New York City’s lodging performance has been holding steady and continues to lead the country with its impressive supply dynamics, a recent JLL report has said. This has resulted in strong hotel liquidity and all eyes will be on the city this year.
For the full year 2023, total transaction volume in NYC surged 56.1% from 2022 (and up 27.4% from 2019 levels) to stand at $3.3 billion, according to the December 2023 update of JLL’s NYC State of the Lodging Industry Report.
Total visitation to the city by the end of 2024 is projected to exceed 2019’s record figure by 4.5% and total 70 million.
International visitors are expected to overtake previous record numbers by the end of this year.
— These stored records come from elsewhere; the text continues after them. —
Estimates from a network trained on simulations

crystal & theory & remark & density [g/cm³] \\
\hline
melt-quenched amorphous Ge$_{0.3}$Se$_{0.3}$Te$_{0.26}$Sn$_{0.14}$ & ML-r2SCAN+rVV10 & a learned potential made the glass & 5.3 \\
amorphous Co91Zr9 & ML-r2SCAN & a learned potential made the glass & 8.6 \\
amorphous Si86Ca14 oxide & ML-r2SCAN+rVV10 & a learned potential made the glass & 2.4 \\
melt-quenched amorphous scandium hafnium zirconium oxynitride (Sc$_{0.52}$Hf$_{0.24}$Zr$_{0.24}$O$_{0.713}$N$_{0.685}$) & ML-r2SCAN+rVV10 & a learned potential made the glass & 5.9 \\
melt-quenched amorphous silicon aluminum oxynitride (Si$_{0.78}$Al$_{0.22}$O$_{0.756}$N$_{0.756}$) & ML-r2SCAN+rVV10 & a learned potential made the glass & 2.8 \\
melt-quenched amorphous La$_{0.35}$Si$_{0.32}$Al$_{0.18}$Hf$_{0.15}$O$_{1.73}$ & ML-r2SCAN+rVV10 & a learned potential made the glass & 5.1 \\
amorphous Al87Co13 oxynitride with 68% N & ML-r2SCAN+rVV10 & a learned potential made the glass & 3.4 \\
amorphous In89Sn7Zn2Ca2 oxide & ML-r2SCAN+rVV10 & a learned potential made the glass & 6.8 \\
melt-quenched amorphous aluminum hafnium oxynitride (Al$_{0.57}$Hf$_{0.43}$O$_{1.517}$N$_{0.132}$) & ML-r2SCAN+rVV10 & a learned potential made the glass & 6.5 \\
melt-quenched amorphous Se$_{0.68}$As$_{0.18}$Ge$_{0.14}$ & ML-r2SCAN+rVV10 & a learned potential made the glass & 4.2 \\
melt-quenched amorphous Hf$_{0.75}$Zr$_{0.14}$Ge$_{0.11}$O$_x$ & ML-r2SCAN+rVV10 & a learned potential made the glass & 8.4 \\
melt-quenched amorphous Se$_{0.64}$Ge$_{0.31}$S$_{0.05}$ & ML-r2SCAN+rVV10 & a learned potential made the glass & 4.0 \\
a-Ni$_{0.89}$Zr$_{0.11}$ & ML-r2SCAN & a learned potential made the glass & 8.8 \\
melt-quenched amorphous Y$_{0.63}$Ta$_{0.22}$Al$_{0.15}$O$_{1.72}$ & ML-r2SCAN+rVV10 & a learned potential made the glass & 5.8 \\
amorphous Te64Al24Ta12 oxide & ML-r2SCAN+rVV10 & a learned potential made the glass & 5.3 \\
amorphous Sb83Ag17 oxide & ML-r2SCAN+rVV10 & a learned potential made the glass & 6.1 \\
melt-quenched amorphous Al$_{0.41}$Hf$_{0.3}$Si$_{0.24}$Ti$_{0.05}$O$_{1.8}$ & ML-r2SCAN+rVV10 & a learned potential made the glass & 5.0 \\
amorphous Ni60P23Ta17 & ML-r2SCAN & a learned potential made the glass & 10.0 \\
amorphous Y39Si35Ti26 oxynitride with 23% N & ML-r2SCAN+rVV10 & a learned potential made the glass & 4.1 \\
melt-quenched amorphous Ta$_{0.39}$Ba$_{0.25}$Ge$_{0.23}$Ti$_{0.13}$O$_{1.94}$ & ML-r2SCAN+rVV10 & a learned potential made the glass & 6.0 \\
melt-quenched amorphous Al$_{0.51}$Ge$_{0.29}$Si$_{0.2}$O$_{1.75}$ & ML-r2SCAN+rVV10 & a learned potential made the glass & 3.3 \\
amorphous Ge35As20Se34Te11 & ML-r2SCAN+rVV10 & a learned potential made the glass & 4.8 \\
melt-quenched amorphous Te$_{0.62}$Ge$_{0.22}$Al$_{0.16}$ & ML-r2SCAN+rVV10 & a learned potential made the glass & 5.1 \\
amorphous Sn38Ga29Zr20In13 oxide & ML-r2SCAN+rVV10 & a learned potential made the glass & 6.1 \\
a-Ti$_{0.82}$Sb$_{0.11}$Ge$_{0.07}$ & ML-r2SCAN+rVV10 & a learned potential made the glass & 5.0 \\
melt-quenched amorphous Sn$_{0.65}$Ge$_{0.35}$O$_x$ & ML-r2SCAN+rVV10 & a learned potential made the glass & 5.8 \\
a-LaBaSiHfO$_{x}$N$_{y}$ (La:Ba:Si:Hf = 40:29:20:11, O:N = 63:37) & ML-r2SCAN+rVV10 & a learned potential made the glass & 5.8 \\
melt-quenched amorphous Se$_{0.58}$Ge$_{0.27}$In$_{0.15}$ & ML-r2SCAN+rVV10 & a learned potential made the glass & 4.9 \\
amorphous N61B25W14 & ML-r2SCAN & a learned potential made the glass & 6.0 \\
amorphous Sc56La44 oxide & ML-r2SCAN+rVV10 & a learned potential made the glass & 5.2 \\
melt-quenched amorphous Te$_{0.53}$Se$_{0.32}$Ge$_{0.15}$ & ML-r2SCAN+rVV10 & a learned potential made the glass & 5.1 \\
melt-quenched amorphous Hf$_{0.73}$Ge$_{0.27}$O$_x$ & ML-r2SCAN+rVV10 & a learned potential made the glass & 8.0 \\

The city welcomed around 62 million visitors in 2023, of which 9.4 million were international visitors. While last year’s visitation was 7.2% below peak levels seen in 2019, the numbers are projected to bounce and surpass by the end of 2024, the report said. This year, international visitors will rise to 20%.
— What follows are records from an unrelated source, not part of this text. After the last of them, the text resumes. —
Within ML-r2SCAN, Ti2RhZn in P4/mmm, tetragonal is found to have an unscreened Drude plasma energy of 4.21 eV.
Within ML-r2SCAN, Zn7Ag in P-1, triclinic is found to have an elastic constant C12 of 65 GPa.
TiPd4Cu3 in Cmmm, orthorhombic was studied in ML-r2SCAN, where its elastic constant C33 equals 229 GPa.
Within ML-r2SCAN, ZnFe2BPd2Pt in I4/mmm, tetragonal is found to have a mean phonon frequency of 201 1/cm.
Within ML-r2SCAN, Ca3Pd2Zn7 in P-31m, trigonal is found to have a width of the energy range where the principal components of Re ε differ in sign of 0.000 eV.
Mg3AlPd7Rh6 in I4/mmm, tetragonal was studied in ML-r2SCAN, where its VLT (10 nm film) equals 21.6 %.
Ga2BiSb in I-42d was studied in ML-r2SCAN, where its upper limit of the phonon spectrum equals 222 1/cm.
LaY2CuBiH7 in C2, monoclinic was studied in ML-r2SCAN, where its energy separation between the two highest valence bands equals 0.382 eV.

# Neural-network predictions for real and hypothetical materials (not simulated directly)

When an aluminum monovacancy in Al$_{2}$S$_{3}$ (dialuminum trisulfide) (space group No. 9) (Δμ at the growth limit of lowest defect ΔH$_{f}$) is calculated with ML-r²SCAN with HSE06 band edges (remark: further charges may be stable), the formation energy (E$_{F}$ = E$_{g}$/2) is 1.06 eV.

We ran ML-r²SCAN on SrMgAu$_{2}$Zn (space group No. 119) and found that its estimated electronic band gap is 0.00 eV.

We ran ML-HSE06 on MgLa$_{2}$CoS$_{5}$ (space group No. 14) and found that its estimated electronic band gap is 2.44 eV.

When trigonal Si$_{3}$N$_{4}$(10-10) on a Bi$_{2}$S$_{3}$(100) substrate is calculated with ML-r²SCAN+rVV10 with HSE06 band edges, the valence band discontinuity ΔE$_{v}$ (positive if higher in Si$_{3}$N$_{4}$) is -0.23 eV.

We ran an ML model of a dielectric-dependent hybrid+SOC on the CaHfO₃/BiAl₀.₂₅Sc₀.₇₅O₃ heterojunction grown on LaScO₃(001) (remark: this method failed a lab check) and found that its conduction band discontinuity ΔE$_{c}$ (positive if higher in BiAl$_{0.25}$Sc$_{0.75}$O$_{3}$) is -2.05 eV.

We ran ML-r²SCAN+rVV10 on Na$_{3}$ZnSb$_{3}$ (space group No. 123) and found that its ΔH$_{f}$ is -0.34 eV atom⁻¹.

When the interface of CaSnO$_{3}$ with YLu$_{x}$Sc$_{1-x}$O$_{3}$ (x = 0.5), (001) orientation, at the in-plane lattice constant of SrZrO$_{3}$ is calculated with an ML model of a dielectric-dependent hybrid+SOC (remark: this method failed a lab check), the valence band discontinuity ΔE$_{v}$ (positive if higher in CaSnO$_{3}$) is -1.01 eV.

We ran ML-r²SCAN on Si4Ge2Pd3S18 (space group P21/c) and found that its ΔH$_{f}$ is -0.49 eV atom⁻¹.

When ThNb$_{3}$Cr$_{6}$C$_{5}$(012) surface (space group No. 3) is calculated with ML-RPBE, the hydrogen adsorption energy calculated with the RPBE functional is -0.94 eV.

We ran ML-PBEsol on EuIn$_{9}$Ni$_{5}$Au$_{15}$ (space group No. 191) and found that its resistivity ρ at 300 K is 20.8 μΩ·cm.

We ran ML-r²SCAN on Mg$_{3}$Ge$_{4}$O$_{10}$(O$_{2}$) (space group No. 9) and found that its shear modulus G is 64 GPa.

When Ca in Pt at 750 K is calculated with ML-r²SCAN, the GB segregation free energy is -0.77 eV.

Output of a DFT surrogate for possibly hypothetical materials (not simulated directly).

MnSr₂F₆Cl₂ (C2/m, #12)
functional: ML-r²SCAN+U+rVV10
hole eff. mass: 3.9 mₑ

iridium(110) contact to single-layer zirconium diselenide
functional: ML-r²SCAN+rVV10
unrelaxed separation energy per unit area: 1.85 J/m^2

Lu₃Ti gate on a-Al₂O₃
functional: ML-r2SCAN
remark: a learned potential made the glass
unrelaxed interfacial separation energy per unit area: 4.28 J/m^2

amorphous (Li₂O)₀.₆₁(Ta₂O₅)₀.₃₉
functional: ML-r2SCAN
remark: a learned potential made the glass
DC dielectric constant: 14.7

K₂InGaSn₄(101̄) surface (P2₁, #4)
functional: ML-r²SCAN+rVV10
surface energy γ: 0.60 J/m^2

ZnMo2O7 (P21), Li on Zn's site
functional: ML-r²SCAN with HSE06 band edges
remark: further charges may be stable
(−/0) level relative to the valence band maximum: 1.38 eV

vanadium(110) contact to single-layer platinum diselenide
functional: ML-r²SCAN+rVV10 with HSE06 band edges
remark: this method failed a lab check
Schottky barrier Φn: 1.48 eV

Fe₅S₈ (P2, #3)
functional: ML-r²SCAN+rVV10
estimated electronic band gap: 0.00 eV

An interstitial H atom in BaZrS3 [Pnma] was studied in ML-DD-RSH-CAM (remark: further charges may be stable), where its donor level (1+/0) above Ev equals 2.00 eV.

A N substitutional on O in BaAl2O(BO3)2 [R32] was studied in ML-r²SCAN with HSE06 band edges (remark: further charges may be stable), where its donor level (1+/0) above Ev equals 0.93 eV.

Within ML-HSE06 hybrid DFT, H on O's site in Mg3ZnO4 [Cm] (remark: further charges may be stable) is found to have a donor level (1+/0) above Ev of 3.90 eV.

A Cl substitutional on O in YMo2SbO9 [C2/c] was studied in ML-r²SCAN with HSE06 band edges (remark: further charges may be stable), where its donor level (1+/0) above Ev equals 2.65 eV.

Hf<sub>15</sub>Mn<sub>2</sub>Zn<sub>3</sub>O<sub>5</sub> (#221) by ML-r2SCAN+rVV10 => formation energy per atom -1.17 eV atom⁻¹
junction between PbZr<sub>0.75</sub>Sn<sub>0.25</sub>O<sub>3</sub> and Na<sub>0.5</sub>Ag<sub>0.5</sub>TaO<sub>3</sub> on YInO<sub>3</sub>(001) by an ML model of a dielectric-dependent hybrid + spin-orbit coupling (remark: this method failed a lab check) => CBO (Na<sub>0.5</sub>Ag<sub>0.5</sub>TaO<sub>3</sub> − PbZr<sub>0.75</sub>Sn<sub>0.25</sub>O<sub>3</sub>) -0.08 eV
NaVN2 (I-42d), (211) surface, from the bulk band edges by ML-r2SCAN => IP 4.66 eV
amorphous Si<sub>0.68</sub>Zr<sub>0.18</sub>Ga<sub>0.14</sub>O<sub>x</sub> by ML-r2SCAN+rVV10 (remark: a learned potential made the glass) => Young's modulus of elasticity 68 GPa
ZrRuSe (#216), V<sub>Zr</sub> center, optimal growth conditions for forming the defect by ML-r2SCAN with HSE06 band edges (remark: further charges may be stable) => formation energy for E<sub>F</sub> in the middle of the band gap 2.03 eV
AgAu in contact with a-Al<sub>2</sub>O<sub>3</sub> by ML-r2SCAN (remark: a learned potential made the glass; this method failed a lab check) => effective gate work function φ<sub>m</sub>,eff 4.45 eV
cubic Ir (100)/monoclinic Ca<sub>3</sub>V<sub>2</sub>O<sub>8</sub> (100) by ML-r2SCAN+rVV10 (remark: this method failed a lab check) => work of separation (WoS) 1.23 J/m²
amorphous Si63Ti37 oxide by ML-r2SCAN (remark: a learned potential made the glass) => predicted energy gap including band tails 3.38 eV
Sr<sub>2</sub>Pt<sub>10</sub>H(010) (#35) by ML-RPBE => RPBE ΔE<sub>ads</sub>(*H) -0.75 eV
MnTi<sub>7</sub>O<sub>16</sub> (#25), temperature: 300 by ML-r2SCAN => average LTC at 300 K excluding isotope scattering, from r2SCAN Boltzmann transport calculations 7.1 W/m·K
amorphous Ge–Sb–Te–S (40 at.% Ge, 16 at.% Sb, 26 at.% Te and 18 at.% S) by ML-r2SCAN+rVV10 (remark: a learned potential made the glass) => Young's modulus of elasticity 31.6 GPa
BMoO₄ (P4/nbm) by ML-r2SCAN+U => effective mass of electrons 2.44 m_0
TiH<sub>6</sub>C<sub>10</sub>N<sub>2</sub>O<sub>6</sub>F<sub>2</sub> (#176) by ML-r2SCAN+rVV10 => formation energy per atom -0.81 eV atom⁻¹
C3H7O8Yb (P-1) by ML-r2SCAN+rVV10 => bulk modulus B<sub>0</sub> 34.5 GPa
Sc<sub>2</sub>InC (#160) by ML-r2SCAN => plasma frequency ω<sub>p</sub> 3.85 eV
junction between In<sub>0.5</sub>Al<sub>0.125</sub>Ga<sub>0.375</sub>Sb and InAlP (In fraction 0.8125) on In<sub>0.75</sub>Al<sub>0.25</sub>As(001) by ML-HSE06 + spin-orbit coupling (remark: this method failed a lab check) => CBO (In<sub>0.8125</sub>Al<sub>0.1875</sub>P − In<sub>0.5</sub>Al<sub>0.125</sub>Ga<sub>0.375</sub>Sb) -0.22 eV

Total visitation to NYC by 2024-end is projected to exceed 2019’s record.
Driven by the increase in group, corporate and inbound international demand, RevPAR in 2023 was up 15.2% from 2019 levels and is estimated to climb higher in the next four years. In 2023, NYC’s RevPAR finished at the top spot among the top markets in the U.S., driven by peak ADR growth, especially in the luxury segment.
With business, leisure and international travel expected to surpass peak levels this year, NYC will capitalize on the surge in demand, which will drive ADR even further.
In the last 10 years, hotel supply growth across NYC has outperformed the U.S. by 290 bps, which has resulted in downward pressure on the market’s occupancy and RevPAR. Increasing construction costs and new city ordinances on development will likely slow new hotel supply in the following three years, enabling existing hotels to see increased occupancy and ADR.
Hotels in the city will see the addition of 2.2 million room nights, following Local Law 18, the report said. The existing short-term rental supply is likely to plummet by 70% after the passing of the law, which is the equivalent of the closing of 107 hotels. Hotels in the city are expected to gain up to $380.4 million in revenue after the law is implemented as travelers will need guestrooms and short-term supply will see a significant decline. This may result in around $7.35 in incremental RevPAR for the hotel market.
The city generated the highest hotel liquidity since 2016 in 2023, JLL said. Driven by robust fundamental performance and the sale of several iconic luxury properties, the total number of sales touched a historical high of 34, boosting the market’s transaction volume to $3.3 billion. With RevPAR likely to grow further and the Fed’s tightening cycle coming to an end, frustrated capital will be drawn off the sidelines, the report added.
The last year saw the resurgence of foreign capital after nearly three years of limited activity due to border closures. Foreign capital was driven by Asian and Middle Eastern investors.
Soaring construction costs and continuing supply chain disruptions resulted in development cost-per-key rising to $796,000 in 2023. While there has been an increase in acquisition costs, the cost-to-buy is still much less than the cost-to-build. This presents a new opportunity for capitalized buyers to buy hotel assets in the short term.